The daily news reminds us of the bleak stock market. The Dow Jones Industrial Average and the S & P 500 have fallen more than 50% in less than two years and are now at levels not seen since 1997.
But how has a home in Los Angeles performed as an asset? What types of yearly returns are homeowners getting on their investment?
This analysis looks at five neighborhoods – Venice, Pacific Palisades, Beverly Hills, West Hollywood and Los Feliz – a little bit of the Westside, a little bit of the East Side. The trend is uniform across these neighborhoods – outsized price increases over time.
Here we see the median sale price of homes in Venice, Los Feliz and West Hollywood from 1996 to 2008. In 1996 in these neighborhoods, the average home was $250,000 – 325,000. Twelve years later, the median sale price in these neighborhoods had risen to $900,000 - $1,150,000.
Home values began a slow, steady climb in the late 1990s and then began to accelerate, rising rapidly in 2003 and finally cresting in 2006, and then ebbing and declining in 2007 to 2008 (although the Venice median sale price was unchanged from 2007 to 2008.)
The net returns are remarkable. In this twelve-year period, Venice prices increased 365%, Los Feliz values increased 175%, and West Hollywood prices increased 311%.
Two Westside neighborhoods show similar trends. The Beverly Hills median home price nearly quadrupled from $909,000 to $3,495,000 from 1996 to 2008. The median Pacific Palisades home price rose from $640,000 in 1996 to $2,225,000 in 2008, a 247% increase.
In spite of the recent market gyrations, long-term returns are impressive by any measure.

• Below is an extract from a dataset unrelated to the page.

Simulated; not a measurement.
{"pair": "As–Xe", "atomic_numbers": [33, 54], "series": ["Short-range repulsion between As and another atom", "Short-range repulsion between Xe and another atom"], "about": "The energy of two neutral atoms as they're pushed together, over that of the separate atoms in the same method. It sets how an ion scatters and slows in plasma etching, sputtering and implantation. Each value is that of the lowest electronic state found with the nuclei at rest. A real collision can be too fast to stay in that state, and can eject electrons, and in a solid the neighbours change the last few eV.", "method": "All-electron calculations in PySCF, spin-unrestricted, with scalar relativity (spin-free X2C), Gaussian nuclei, density fitting and no spin–orbit coupling. The basis is Dyall's uncontracted all-electron triple-zeta one, to which we added even-tempered diffuse functions, and d and f functions in its gaps. It has no counterpoise correction. Of the functionals, r²SCAN is the main one, and only ωB97M-V has a term for dispersion.", "search": "At each distance r²SCAN searched the spins and the numbers of filled σ, π, δ and φ orbitals, in the like double-zeta basis, with real orbitals and the symmetry C2v. It moved one electron at a time, tried the neighbouring distances' configurations and orbitals, and tried opposite spins on the two atoms. The other methods ranked up to twelve of its configurations within 2 eV of its lowest, in that basis. Its own lowest few and each of theirs were then run in the triple-zeta basis, where each method gives its lowest. They all start from r²SCAN's orbitals, so they can miss a state that it puts higher or lacks, as where Hartree–Fock would part the two spins further, or slide into another of the same symmetry. For each free atom, up to eight within 2 eV were run in every method. A d-block atom was also run from every high-spin filling of its s and d orbitals, and of their hybrids. Under about 100 eV, Hartree–Fock then made a like search of its own for the pair, and gives the lower of its two results. MP2 and CCSD(T) weren't run on that search's states.", "correlated_methods": "CCSD(T) is unrestricted MP2 in the triple-zeta basis, plus the difference between CCSD(T) and MP2 in the double-zeta one, without its highest empty orbitals. For the pair it's the lowest over the configurations that are lowest in r²SCAN, ωB97M-V or MP2. A run with an amplitude over 0.6 has broken down, and isn't counted, for the pair or for an atom. CCSD(T) also needs the same Hartree–Fock determinant in both bases. So under 100 eV it isn't given where a jump in the difference between their MP2 correlation energies suggests otherwise, as at about 0.2% of points. MP2 and CCSD(T) correlate the outer 33 of the 87 electrons, and are given only at distances where a gap still lies between those and the rest. In MP2 tests of four heavy pairs that freeze shallow shells, that raised the repulsion by up to 4% at 20 to 110 eV, and by up to 16% at a few eV.", "formulas": "ZBL, Kr–C and Molière aren't calculations of this pair. They're the general screened Coulomb formulas that simulators of sputtering and implantation use, with the last two on Firsov's screening length, as in SDTrimSP's manual (Mutzke et al., report IPP 2019-02).", "numerical_checks": "A sample of 87 pairs was searched again, about twice as widely. Atoms with open d shells are the hardest to search, and there is one such atom in 38 of those pairs, and two in 13. Of the sample's 1810 distances, the second search was over 0.05 eV lower at 5 (at worst by 0.08 eV, for Mg–La at 2.2 Å, or 4% of its energy of 2.11 eV), and the first at 4 (at worst by 0.12 eV, for Br–Zr at 2 Å, or 7.1% of its energy of -1.67 eV). At 24 test geometries of 12 pairs, a much finer grid, exact integrals on the same density, and dropping fewer nearly dependent functions each moved r²SCAN's repulsion by at most 0.004 eV, and at most 0.7%.", "lab_check": "This sort of pair hasn't been checked against measurements, which we have only for pairs of noble gases. Pairs of noble gases missed our check against 26 curves of 14 pairs, which were fitted to the scattering of fast beams between 1954 and 1974, and mostly come from one review (Leonas, Sov. Phys. Usp. 15, 266 (1973)). At the middles of those curves, from 0.4 to 78 eV, r²SCAN's closest 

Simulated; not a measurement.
{"series": "Ions by the loss of F from WFₙ(NH2), in the gas", "what_changes": "the number of F ligands, n", "about": "These values are gathered from the members' own records, and the series may have further members that aren't given here. A pair of members is compared in the methods that have both. The methods disagree on it if two put it in opposite orders, each by more than any stated margin, and it's otherwise too close to tell if one is within that margin. Signs are counted likewise. A percentage is null where the mean size is within the margin. Agreement between methods doesn't show that they're right.", "quantities": [{"quantity": "the threshold at 0 K of dissociative attachment, with the electron on what is lost, in eV", "methods_and_checks": ["A threshold is the least energy that an electron has to bring for the parts at rest, with no barrier or resonance calculated, and a negative one means that the step gives out energy. Single points in PySCF, in a triple-zeta basis with diffuse functions (quadruple zeta for CCSD(T)), on ωB97X-D3(BJ) structures, with a shared spin–orbit shift and, unless the value is vertical, zero-point energy. A member may never have been made. Thresholds of attachment aren't checked against measurements."], "members": [{"member": "e⁻ + WF(NH2) → W(NH2) + F⁻", "note": "The methods disagree on the spin of WF(NH2): the quintet is lower in PBE0-D3(BJ) and r²SCAN-D4, by up to 0.37 eV. The relaxed WF(NH2) is taken as the triplet in every method. The methods disagree on the spin of WF(NH2): the singlet is lower in r²SCAN-D4, by up to 0.10 eV. The relaxed WF(NH2) is taken as the triplet in every method. Its own record has more doubts.", "ωB97M-V": 2.8, "PBE0-D3(BJ)": 2.74, "r²SCAN-D4": 2.83, "B2GP-PLYP-D3(BJ)": 2.78, "CCSD(T)": 2.64}, {"member": "e⁻ + WF2(NH2) → WF(NH2) + F⁻", "note": "The methods disagree on the spin of WF2(NH2): the quartet is lower in PBE0-D3(BJ) and r²SCAN-D4, by up to 0.15 eV. The relaxed WF2(NH2) is taken as the doublet in every method. The methods disagree on the spin of WF(NH2): the quintet is lower in PBE0-D3(BJ) and r²SCAN-D4, by up to 0.37 eV. The relaxed WF(NH2) is taken as the triplet in every method. Its own record has more doubts.", "ωB97M-V": 2.36, "PBE0-D3(BJ)": 2.54, "r²SCAN-D4": 2.87, "B2GP-PLYP-D3(BJ)": 2.42, "CCSD(T)": 2.4}, {"member": "e⁻ + WF3(NH2) → WF2(NH2) + F⁻", "note": "The methods disagree on the spin of WF2(NH2): the quartet is lower in PBE0-D3(BJ) and r²SCAN-D4, by up to 0.15 eV. The relaxed WF2(NH2) is taken as the doublet in every method.", "ωB97M-V": 1.85, "PBE0-D3(BJ)": 1.84, "r²SCAN-D4": 2.02, "B2GP-PLYP-D3(BJ)": 1.85, "CCSD(T)": 1.89}, {"member": "e⁻ + WF4(NH2) → WF3(NH2) + F⁻", "ωB97M-V": 1.92, "PBE0-D3(BJ)": 2.14, "r²SCAN-D4": 2.24, "B2GP-PLYP-D3(BJ)": 1.94}, {"member": "e⁻ + WF5(NH2) → WF4(NH2) + F⁻", "ωB97M-V": 0.93, "PBE0-D3(BJ)": 1.08, "r²SCAN-D4": 1.45, "B2GP-PLYP-D3(BJ)": 1.06}], "agreement": {"margin": 0.05, "all methods": {"on_each_member's_sign": {"agree": 5, "disagree": 0}, "on_each_pair's_order": {"agree": 9, "disagree": 0, "too_close_to_tell": 1}}, "PBE0-D3(BJ) against ωB97M-V": {"on_each_member's_sign": {"agree": 5, "disagree": 0}, "on_each_pair's_order": {"agree": 10, "disagree": 0}, "mean_difference": 0.096, "mean_absolute_difference_as_percent_of_the_mean_size": 6.3, "mean_absolute_difference_in_changes_between_members_as_percent_of_their_mean_size": 17.6}, "r²SCAN-D4 against ωB97M-V": {"on_each_member's_sign": {"agree": 5, "disagree": 0}, "on_each_pair's_order": {"agree": 9, "disagree": 0, "too_close_to_tell": 1}, "mean_difference": 0.31, "mean_absolute_difference_as_percent_of_the_mean_size": 15.7, "mean_absolute_difference_in_changes_between_members_as_percent_of_their_mean_size": 31.1}, "B2GP-PLYP-D3(BJ) against ωB97M-V": {"on_each_member's_sign": {"agree": 5, "disagree": 0}, "on_each_pair's_order": {"agree": 10, "disagree": 0}, "mean_difference": 0.038, "mean_absolute_difference_as_percent_of_the_mean_size": 2.3, "mean_absolute_difference_in_changes_between_members_as_percent_of_their_mean_size": 8.5}, "CCSD(T) against ωB97M-V": {"on_each_member's_sign": {"agree": 3, "disagree": 0}, "on_each_pair's_order": {"agree": 3, "disagree": 0}, "mean_difference": -0.0267, "mean_absolute_difference_as_percent_of_the_mean_size": 3.4, "mean_absolute_difference_in_changes_between_members_as_percent_of_their_mean_size": 21.1}}}, {"quantity": "the threshold at 0 K of dissociative ionisation, in eV", "methods_and_checks": ["A threshold is the least energy that an electron has to bring for the parts at rest, with no barrier or resonance calculated, and a negative one means that the step gives out energy. Single points in PySCF, in a triple-zeta basis with diffuse functions (quadruple zeta for CCSD(T)), on ωB97X-D3(BJ) structures, with a shared spin–orbit shift and, unless the value is vertical, zero-point energy. A member may never have been made. The check that follows covers only the members that are marked as within it. On 16 measured thresholds of dissociative ionisation (of halomethanes, three hydrides and three carbonyls), ωB97M-V is off by a mean of 0.25 eV (2.1%), which passes the limit of 3% that was set beforehand, as do its trends."], "members": [{"member": "e⁻ + WF(NH2) → W(NH2)⁺ + F + 2 e⁻", "note": "The methods disagree on the spin of WF(NH2): the quintet is lower in PBE0-D3(BJ) and r²SCAN-D4, by up to 0.37 eV. The relaxed WF(NH2) is taken as the triplet in every method. The methods disagree on the spin of WF(NH2): the singlet is lower in r²SCAN-D4, by up to 0.10 eV. The relaxed WF(NH2) is taken as the triplet in every method.", "ωB97M-V": 13.11, "PBE0-D3(BJ)": 12.57, "r²SCAN-D4": 12.6, "B2GP-PLYP-D3(BJ)": 12.96, "CCSD(T)": 12.88}, {"member": "e⁻ + WF2(NH2) → WF(NH2)⁺ + F + 2 e⁻", "note": "The methods disagree on the spin of WF2(NH2): the quartet is lower in PBE0-D3(BJ) and r²SCAN-D4, by up to 0.15 eV. The relaxed WF2(NH2) is taken as the doublet in every method.", "ωB97M-V": 13.31, "PBE0-D3(BJ)": 13.0, "r²SCAN-D4": 13.19, "B2GP-PLYP-D3(BJ)": 13.24, "CCSD(T)": 13.21}, {"member": "e⁻ + WF3(NH2) → WF2(NH2)⁺ + F + 2 e⁻", "note": "The methods disagree on the spin of WF2(NH2)⁺: the singlet is lower in ωB97M-V, by up to 0.02 eV. The relaxed WF2(NH2)⁺ is taken as the triplet in every method.", "ωB97M-V": 13.04, "PBE0-D3(BJ)": 12.7, "r²SCAN-D4": 12.93, "B2GP-PLYP-D3(BJ)": 12.97, "CCSD(T)": 13.06}, {"member": "e⁻ + WF4(NH2) → WF3(NH2)⁺ + F + 2 e⁻", "ωB97M-V": 13.08, "PBE0-D3(BJ)": 12.91, "r²SCAN-D4": 13.07, "B2GP-PLYP-D3(BJ)": 13.02}, {"member": "e⁻ + WF5(NH2) → WF4(NH2)⁺ + F + 2 e⁻", "ωB97M-V": 12.86, "PBE0-D3(BJ)": 12.75, "r²SCAN-D4": 12.93, "B2GP-PLYP-D3(BJ)": 12.85}], "agreement": {"margin": 0.05, "all methods": {"on_each_member's_sign": {"agree": 5, "disagree": 0}, "on_each_pair's_order": {"agree": 5, "disagree": 2, "too_close_to_tell": 3}}, "PBE0-D3(BJ) against ωB97M-V": {"on_each_member's_sign": {"agree": 5, "disagree": 0}, "on_each_pair's_order": {"agree": 5, "disagree": 2, "too_close_to_tell": 3}, "mean_difference": -0.294, "mean_absolute_difference_as_percent_of_the_mean_size": 2.2, "mean_absolute_difference_in_changes_between_members_as_percent_of_their_mean_size": 106.2}, "r²SCAN-D4 against ωB97M-V": {"on_each_member's_sign": {"agree": 5, "disagree": 0}, "on_each_pair's_order": {"agree": 5, "disagree": 2, "too_close_to_tell": 3}, "mean_difference": -0.136, "mean_absolute_difference_as_percent_of_the_mean_size": 1.3, "mean_absolute_difference_in_changes_between_members_as_percent_of_their_mean_size": 130.9}, "B2GP-PLYP-D3(BJ) against ωB97M-V": {"on_each_member's_sign": {"agree": 5, "disagree": 0}, "on_each_pair's_order": {"agree": 7, "disagree": 0, "too_close_to_tell": 3}, "mean_difference": -0.072, "mean_absolute_difference_as_percent_of_the_mean_size": 0.6, "mean_absolute_difference_in_changes_between_members_as_percent_of_their_mean_size": 29.9}, "CCSD(T) against ωB97M-V": {"on_each_member's_sign": {"agree": 3, "disagree": 0}, "on_each_pair's_order": {"agree": 2, "disagree": 1}, "mean_difference": -0.103, "mean_absolute_difference_as_percent_of_the_mean_size": 0.9, "mean_absolute_difference_in_changes_between_members_as_percent_of_their_mean_size": 92.6}}}, {"quantity": "the threshold at 0 K of dissociative attachment, with the electron on what remains, in eV", "methods_and_checks": ["A threshold is the least energy that an electron has to bring for the parts at rest, with no barrier or resonance calculated, and a negative one means that the step gives out energy. Single points in PySCF, in a triple-zeta basis with diffuse functions (quadruple zeta for CCSD(T)), on ωB97X-D3(BJ) structures, with a shared spin–orbit shift and, unless the value is vertical, zero-point energy. A member may never have been made. Thresholds of attachment aren't checked against measurements."], "members": [{"member": "e⁻ + WF(NH2) → W(NH2)⁻ + F", "note": "The methods disagree on the spin of WF(NH2): the quintet is lower in PBE0-D3(BJ) and r²SCAN-D4, by up to 0.37 eV. The relaxed WF(NH2) is taken as the triplet in every method. The methods disagree on the spin of WF(NH2): the singlet is lower in r²SCAN-D4, by up to 0.10 eV. The relaxed WF(NH2) is taken as the triplet in every method.", "ωB97M-V": 5.61, "PBE0-D3(BJ)": 5.36, "r²SCAN-D4": 5.43, "B2GP-PLYP-D3(BJ)": 5.67, "CCSD(T)": 5.39}, {"member": "e⁻ + WF2(NH2) → WF(NH2)⁻ + F", "note": "The methods disagree on the spin of WF2(NH2): the quartet is lower in PBE0-D3(BJ) and r²SCAN-D4, by up to 0.15 eV. The relaxed WF2(NH2) is taken as the doublet in every method.", "ωB97M-V": 4.9, "PBE0-D3(BJ)": 4.88, "r²SCAN-D4": 5.27, "B2GP-PLYP-D3(BJ)": 4.97, "CCSD(T)": 4.79}, {"member": "e⁻ + WF3(NH2) → WF2(NH2)⁻ + F", "note": "In the reference determinant of B2GP-PLYP-D3(BJ), WF2(NH2)⁻ is a mixture of spins (⟨S²⟩ is 2.20, against 2.00 for a pure triplet), which makes B2GP-PLYP-D3(BJ) less sure.", "ωB97M-V": 4.48, "PBE0-D3(BJ)": 4.3, "r²SCAN-D4": 4.63, "B2GP-PLYP-D3(BJ)": 4.48, "CCSD(T)": 4.39}, {"member": "e⁻ + WF4(NH2) → WF3(NH2)⁻ + F", "ωB97M-V": 3.82, "PBE0-D3(BJ)": 3.99, "r²SCAN-D4": 4.29, "B2GP-PLYP-D3(BJ)": 3.94}, {"member": "e⁻ + WF5(NH2) → WF4(NH2)⁻ + F", "ωB97M-V": 2.7, "PBE0-D3(BJ)": 2.92, "r²SCAN-D4": 3.56, "B2GP-PLYP-D3(BJ)": 2.97}], "agreement": {"margin": 0.05, "all methods": {"on_each_member's_sign": {"agree": 5, "disagree": 0}, "on_each_pair's_order": {"agree": 10, "disagree": 0}}, "PBE0-D3(BJ) against ωB97M-V": {"on_each_member's_sign": {"agree": 5, "disagree": 0}, "on_each_pair's_order": {"agree": 10, "disagree": 0}, "mean_difference": -0.012, "mean_absolute_difference_as_percent_of_the_mean_size": 3.9, "mean_absolute_difference_in_changes_between_members_as_percent_of_their_mean_size": 18.7}, "r²SCAN-D4 against ωB97M-V": {"on_each_member's_sign": {"agree": 5, "disagree": 0}, "on_each_pair's_order": {"agree": 10, "disagree": 0}, "mean_difference": 0.334, "mean_absolute_difference_as_percent_of_the_mean_size": 9.4, "mean_absolute_difference_in_changes_between_members_as_percent_of_their_mean_size": 34.8}, "B2GP-PLYP-D3(BJ) against ωB97M-V": {"on_each_member's_sign": {"agree": 5, "disagree": 0}, "on_each_pair's_order": {"agree": 10, "disagree": 0}, "mean_difference": 0.104, "mean_absolute_difference_as_percent_of_the_mean_size": 2.4, "mean_absolute_difference_in_changes_between_members_as_percent_of_their_mean_size": 8.7}, "CCSD(T) against ωB97M-V": {"on_each_member's_sign": {"agree": 3, "disagree": 0}, "on_each_pair's_order": {"agree": 3, "disagree": 0}, "mean_difference": -0.14, "mean_absolute_difference_as_percent_of_the_mean_size": 2.8, "mean_absolute_difference_in_changes_between_members_as_percent_of_their_mean_size": 11.5}}}]}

Over a twelve-year period from 1996 - 2008, while the S & P 500 sputtered along recording 2.7% appreciation per year, an investment in a Los Angeles home in these neighborhoods (without even considering leverage), was providing returns three and four times greater.

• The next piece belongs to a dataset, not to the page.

large ligand, or was on Mo or a compound."], "this_network": {"fragments": 40, "steps": {"with a saddle": 54, "with no saddle on their lowest proposed path": 1, "with an estimated top": 1, "dropped, since a fragment of theirs falls apart by itself": 5, "left out for want of a value": 1}, "layers": 9, "left_out": ["MoI* + H* → Mo* + HI*"]}, "how_steps_are_given": "Each functional's list is the reaction energy and the barrier (electronic, in eV), and log10 of the rate constant per second at 200, 300 and 400 °C. All are for the bare face, and count from reactants that lie apart, so crowding changes them. A rate is the constant times each reactant's coverage, and a landing's is for one site at its dose's pressure. The bonds and the prefactor are rev-vdW-DF2's, and the prefactor goes with the electronic barrier at 300 °C.", "cycle": {"simulation": "rev-vdW-DF2's at 400 °C", "outcome": "no growth of Mo, with solid MoO2 favoured", "route": "A closed route for one unit of film, which doesn't run at any useful rate. It's pieced together from the commonest steps in any of that simulation's cycles, with a preference for taking up a co-reactant and for ordinary by-products. On balance this route takes up no O2.", "net": {"reaction": "MoI4(g) + 2 CH3OH(g) → Mo(s) + 2 HCHO(g) + 4 HI(g)", "electronic energy, and free energy at 200, 300 and 400 °C with each gas at 1 bar, in eV": {"rev-vdW-DF2": [3.27, 0.82, 0.44, 0.06], "r²SCAN+rVV10": [4.02, 1.56, 1.19, 0.81], "optB88-vdW": [3.5, 1.04, 0.67, 0.29], "RPBE": [3.29, 0.84, 0.47, 0.09]}, "agreement": "The functionals agree on the sign at 300 °C, where they differ by up to 0.75 eV, or 108% of its mean size.", "by_other_methods": {"about": "Enthalpy at 298 K, partly from measurement. The gases and the solid's free atoms are in each method, in Gaussians, with rev-vdW-DF2's vibrations. The atoms condense by their elements' measured enthalpies of sublimation (CRC Handbook, 2000), and a compound forms from its elements in rev-vdW-DF2. It has no spin–orbit coupling, whose lowering of a heavy atom would put deposition further downhill. No rate or simulation uses it. Against the tabulated enthalpies of 12 reductions of gaseous halides and oxides by H₂, the mean absolute error was 0.46 eV (20% of the mean size) in ωB97M-V, 0.55 (23%) in ωB97M(2) and 0.21 (6.3%) in CCSD(T) (on the 8 that gave a value). So ωB97M-V missed our pass mark (0.5 eV and 15%). On the 26 reactions by which the slabs' methods were checked, the mean absolute error was 0.72 eV (21% of the mean size) in ωB97M-V, 0.85 (25%) in ωB97M(2) and 0.32 (9.4%) in CCSD(T). On the 3 that burn ligands, the mean absolute error was 1.68 eV (2.7% of the mean size) in ωB97M-V, 1.68 (2.7%) in ωB97M(2) and 0.16 (1.1%) in CCSD(T) (on the 1 that gave a value). No scored case had Rh or Ir.", "enthalpy_at_25_°C_eV": {"CCSD(T)": 1.97, "ωB97M-V": 1.64, "ωB97M(2)": 2.34}}}, "doses": [{"dose": "MoI4", "sum": "MoI4(g) + 4 H* → Mo(s) + 4 HI(g)", "steps": [{"step": "MoI4(g) → MoI2* + 2 I*", "note": "No minimum was found for MoI4*, whose pieces stand for it.", "rev-vdW-DF2": [-8.37, 0.0, 3.5, 3.5, 3.4], "r²SCAN+rVV10": [-8.7, 0.0, 3.5, 3.5, 3.4], "optB88-vdW": [-8.11, 0.0, 3.5, 3.5, 3.4], "RPBE": [-6.05, 0.0, 3.5, 3.5, 3.4]}, {"step": "MoI2* → MoI* + I*", "rev-vdW-DF2": [-0.07, 0.42, 7.6, 8.4, 8.9], "r²SCAN+rVV10": [-0.08, 0.41, 7.7, 8.4, 9.0], "optB88-vdW": [-0.08, 0.4, 7.8, 8.5, 9.1], "RPBE": [-0.1, 0.4, 7.9, 8.6, 9.1], "bonds_at_the_saddle": "Mo–I 3.89 Å", "log10_prefactor": 12.1}, {"step": "MoI* → Mo* + I*", "rev-vdW-DF2": [-0.11, 0.15, 10.5, 10.8, 11.0], "r²SCAN+rVV10": [-0.11, 0.18, 10.3, 10.6, 10.8], "optB88-vdW": [-0.12, 0.13, 10.8, 11.1, 11.2], "RPBE": [-0.15, 0.11, 11.0, 11.2, 11.3], "bonds_at_the_saddle": "Mo–I 4.18 Å", "log10_prefactor": 12.2}, {"step": "Mo* → Mo(s)", "reaction_energy_eV": {"rev-vdW-DF2": -1.12, "r²SCAN+rVV10": -1.18, "optB88-vdW": -1.03, "RPBE": -0.99}}, {"step": "OH* + I* → HI* + O*", "times": "4", "rev-vdW-DF2": [1.33, 1.43, -0.7, 1.7, 3.4], "r²SCAN+rVV10": [1.49, 1.59, -2.4, 0.3, 2.2], "optB88-vdW": [1.32, 1.44, -0.8, 1.6, 3.3], "RPBE": [1.26, 1.45, -0.9, 1.5, 3.2], "bonds_at_the_saddle": "I–H 1.75 Å, H–O 1.74 Å", "log10_prefactor": 14.3}, {"step": "HI* → HI(g)", "times": "4", "rev-vdW-DF2": [0.91, 0.91, 5.8, 7.4, 8.5], "r²SCAN+rVV10": [1.01, 1.01, 4.8, 6.6, 7.8], "optB88-vdW": [0.89, 0.89, 6.1, 7.6, 8.7], "RPBE": [0.32, 0.32, 12.2, 12.6, 12.9], "log10_prefactor": 15.4}, {"step": "H* + O* → OH*", "times": "4", "rev-vdW-DF2": [1.12, 1.76, -4.9, -1.6, 0.7], "r²SCAN+rVV10":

There has been much ballyhooing about the woes of owning real estate. What gets lost in the argument is that for those who “buy and hold” in Los Angeles – and who ride out the inevitable real estate cycles – returns can be impressive. Those renting should view the current downturn as an opportunity to buy what has proven in recent times to be a solid investment: a little piece of LA.